The Poor Have Got a Lot to Teach Us
Many people are wondering (and if they’re not, they should be) why the U.S. federal and state response to hurricane Katrina was so pathetic. It also appears that at the local level, there was no real plan for preparedness, evacuation, and what to do in the aftermath.
Perhaps that is what happens in a nation that is so technologically advanced and wealthy, that we just assume that nothing all that bad can happen. Even though that line of thought has been disproven time and time again, we still are very lax in preparing for natural disasters.
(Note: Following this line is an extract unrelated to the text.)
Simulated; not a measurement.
{"formula": "Li2RuH6", "space_group": "Immm", "property": "refractive index and optical absorption", "method": {"name": "r²SCAN by independent particles, moved to HSE06's gap, without excitons, local fields, phonons or spin–orbit coupling", "program": "dft", "known_error": "In our tests on 54 crystals with direct gaps over 1.2 eV, it missed the refractive index measured below the gap by 3% on average, while Abbe numbers were about a quarter too high, and absorption near the edge was often only half the measured."}, "notes": ["The onsets share the error of HSE06's gap. In our tests on 13 compounds of Ru, Rh or Os without moments, to which it gave under 2.3 eV, HSE06's gap was always wider than the measured one, by 0.35 eV on average.", "Coordinates of k are in the reciprocal axes of the conventional cell.", "The remaining notes are on the crystal's structure and ground state.", "The gap in r²SCAN is typically 20 to 30% too narrow, by our tests."], "values": {"refractive_index_at_long_wavelengths": 2.42, "electronic_permittivity": 5.84, "refractive_index_at_589_nm": 2.6, "refractive_index_at_589_nm_by_polarisation": {"along a": 3.08, "along b": 2.32, "along c": 2.33}, "birefringence_at_long_wavelengths": 0.514, "birefringence_at_589_nm": 0.762, "abbe_number": null, "onset_of_direct_absorption_at_1_per_μm_eV": 2.93, "onset_above_band_gap_eV": 0.77, "onset_of_direct_absorption_at_10_per_μm_eV": 3.01, "direct_absorption_at_589_nm_per_μm": 0, "efficiency_of_an_ideal_solar_cell_0.5_μm_thick_by_direct_absorption_percent": 4.0}, "structure": {"cell": {"a": 3.023, "b": 4.696, "c": 8.894}, "sites": [["Li", "4i", 0, 0, 0.327], ["Ru", "2a", 0, 0, 0], ["H", "4h", 0, 0.3065, 0.5], ["H", "8l", 0, 0.2348, 0.1428]], "relaxed_in": "r²SCAN", "starting_structure": "a calculated one from the Alexandria database"}, "ground_state": {"method": "r²SCAN", "program": "dft", "energy_above_hull_meV_per_atom": 62, "magnetic_order": "none"}, "notes_on_the_results": {"notes": ["Every transition is moved up by 1.06 eV, which makes the least direct gap 2.34 eV, as in HSE06. The band gap in HSE06 is 2.16 eV, and without phonons nothing is absorbed between the two.", "The transition across r²SCAN's least direct gap, at a point near k = (0, 0.63, 0), is forbidden or nearly so: its Kane energy 2|p|²/m is under 0.01 eV. The first transition at that point whose mean Kane energy is 1 eV or more lies 0.60 eV higher.", "Direct absorption that is under 1 per μm, but can still matter in a thick piece, begins at the least direct gap of 2.34 eV.", "Some polarisation reaches 1 per μm at 2.92 eV, and at 3.75 eV all of them do, a spread of 0.83 eV. By axis, it is first reached at 2.92 eV along a, 3.62 eV along b and 3.75 eV along c.", "Up to 9 eV, the mean ε₂, smoothed by 0.1 eV, has peaks of 5.5 at 3.7 eV, 6.9 at 6.2 eV and 8.6 at 7.7 eV.", "The mean index rises by 0.2038 from 656 to 486 nm, for an Abbe number of 7.9, which doesn't count, since the crystal absorbs at or near those wavelengths.", "Sunlight (AM1.5G) offers 11.3 mA/cm² above the band gap of 2.16 eV, of which a film 500 nm thick on a mirror, with no reflection at its front, absorbs 2.4 by direct transitions. With only the radiative loss of a perfect absorber with that gap, a film's efficiency would be 4.0%."]}, "run_times": {"this_property": ["HSE06 single point with band energies (9 atoms, 243 k-points, bands at 6 k-points): 14 s on 16 vCPUs (Intel Xeon).", "r²SCAN single point with independent-particle optics (9 atoms, 240 k-points, 60-point k-mesh for the optics, 38 bands, k·p interpolation between the k-points): 31 s on 4 vCPUs (Intel Xeon).", "r²SCAN single point with independent-particle optics (9 atoms, 240 k-points, 1 k-point for the optics, 17 empty bands): 11 s on 4 vCPUs (Intel Xeon).", "Together these used 6.5 vCPU-minutes."]}}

But now take poorer nations. Could it be that the great United States of America can learn something from chintzy third world nations? The answer to that is a resounding YES!
Take a look at this:
_No one was reported killed when Ivan struck Cuba in 2004, its worst hurricane in 50 years and a storm that, after weakening, killed 25 people in the United States. Cuba’s warning-evacuation system is minutely planned, even down to neighborhood workers keeping updated charts on which residents need help during evacuations.
_Along Bangladesh’s cyclone coast, 33,000 well-organized volunteers stand ready to shepherd neighbors to raised concrete shelters at the approach of one of the Bay of Bengal’s vicious storms.
_In 2002, Jamaica conducted a full-scale evacuation rehearsal in a low-lying suburb of coastal Kingston, and fine-tuned plans afterward. When Ivan’s 20-foot surge destroyed hundreds of homes two years later, only eight people died. Ordinary Jamaicans also are taught search-and-rescue methods and towns at risk have trained flood-alert teams.